I just love and adore this, plain and simple. I can't analyse it or proselytise about it, it just had me at 'hello'. I hate the idea of having to state which scent I'd save in a fire, or take to a desert island with me, but this would probably be it. It's as though I didn't choose it - it chose me. I think it's been discontinued!! :-(
Lily & Spice by Penhaligon's, 2006
The first part is really natural, green, cool and botanic with (as said) a realistic smell of spicy lily and its typical green-floral, projecting, lymphatic and almost aromatic whiff. The smell is nearly sparkling because of the aromatic-pungent chord of cloves, saffron and pepper. A touch of hesperides and a sheer patchouli shadow the smell enhancing its importance and royal temperament. With time the smell tames its hispid sharpness morphing in to a warmer musky-floral-vanilla outcome that is less angular but not too much soapy or linear. The scent is pleasant, well balanced and elegant with its touch of british style and Victorian reminiscences. I appreciate a lot the smell of romantic lily in parfumery, dozens are the fragrances with lily in composition that i love, from Fracas to Ungaro III, passing through Equipage, Salvator Dali for Man and Heritage. I like so much the muguet in Diorissimo and Lys Mediterranee by Malle (mostly lily, citrus and musk). Lily &Spice is slightly more spicy-dark but less green and less floral than its cousin Lily of the Valley by Penhaligons. The Lily & Spice's dry down is tamed but not powdery as happens in other womanly lily fragrances and the fragrance in its complex is not too much floral as happens for Diorissimo (with its hyper floral soul of muguet, rose and jasmine), not as heady as happens in a great lily fragrance as Molinard's Les Fleurs de Provance: Muguet. A more than pleasant spicy-floral scent anyway.

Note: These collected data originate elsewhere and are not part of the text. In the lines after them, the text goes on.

Computed values

Calculations on vacancy-mediated migration of iron in NiAl in #221 (replacing nickel, with a nickel-site vacancy as its partner) with RPBE on r²SCAN geometries yield a magnetic moment of Fe in the lowest-energy state of 1.05 μB.

With DFT (r2SCAN), we obtain for Fe on Cu's site at the extrinsic stacking fault on (111) in Cu in Fm-3m (remark: an electronic state is unsure) a magnetic moment of Fe at the site nearest the fault plane of 2.98 μB and a μ(Fe) far from the fault of 2.96 μB.

Calculations on Fe on Zn's site at the prismatic stacking fault on (11-20) in ZnO in #186 (R = 1/2[1-101], q = +1) with DFT (r2SCAN) yield a magnetic moment of Fe at the site nearest the fault plane of 4.01 μB and a μ(Fe) far from the fault of 4.02 μB.

With optB86b-vdW on r²SCAN geometries, we obtain for an iron-on-copper substitution in CuAl2 in #140 a Fe site moment, m(Fe) of 0.0 μB.

With PBEsol on r²SCAN geometries, we obtain for an iron-on-titanium substitution in TiSi2 in #70 a Fe site moment, m(Fe) of 0.0 μB.

With DFT (r2SCAN), we obtain for Fe on Zn's site at the coherent twin boundary on (111) in ZnTe in F-43m (a rotation twin, charge +1) a magnetic moment of Fe at the site nearest the fault plane of 3.68 μB and a μ(Fe) far from the fault of 3.68 μB.

With DFT (r2SCAN), we obtain for Fe on In's site at the antiphase boundary on (110) in InAs in #216 (laterally displaced from the ideal structure, net charge 0 e (e > 0)) a magnetic moment of Fe at the site nearest the fault plane of 3.63 μB and a μ(Fe) far from the fault of 3.66 μB.

Calculations on Fe on Ga's site at the intrinsic stacking fault on (111) in GaN in #216 (charge state 0) with DFT (r2SCAN) yield a magnetic moment of Fe at the site nearest the fault plane of 3.91 μB and a μ(Fe) far from the fault of 3.89 μB.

One of the white flower fragrances that does not turn stale on my skin. very elegant and feminine and the cinnamon gives a little twist so you wont smell like a flowershop :) It is then one of those warm florals
Although this contains 8 notes according to Pehnaligon's web site, I can only detect one - the white lily, slightly green notes without the cloying ripeness present in most lily based oils. This is fresh, as if the lily had just opened. Lovely and heady. Warning- it lasts and lasts and lasts and could become a bit much at the end of the day if applied in too heavy a fashion. 8 notes: Top: Saffron, White Madonna Lily Middle: Hot Pepper, Clove Base: White Musk, Patchouli, Vanilla, Benzoin
This scent was love at first sniff for me! It has an oldfashion feeling I adore! The beautiful lily goes very well with the "spices". I only have a sample, but am hoping to find a whole botle.
Some perfumes go so well with coffee. This stands alone and isn't a one that compliments coffee , in fact, I try to drink tea when wearing this. I love this perfume. As mentioned in the reviews above; it doesn't change over the course of wearing it- it doesn't have to! It's fine with the same fresh lily likeness all the day through. Really reminds me of a big beautiful lily corsage.
This is one of those 'truth in advertising' scents. Lily and Spice? Yep, that's what you'll get. Before writing this review I read the entertaining ad copy. Let me share some highlights: 'carnally spiced', 'thick, hedonistic blooms' and accords that 'plunge into dark spices'. My my, pass me a fan and call me blushed. Now here's what you'll really get: a white floral. And spices? They make a flaccid appearance, yes. Blooms? Sure, but they are so well behaved you could take them to a church social and let them sell cakes. Oh, and plunges? Only into mediocrity. I can't say this is a stinker, however. I liked it for a sample run, but I"ll probably pass it along. The dry down 'edges out', becoming less white and more soul, which is nice. But hey- if anyone is looking for a tantalizing swapping experience that will leave you gasping for more, let me know.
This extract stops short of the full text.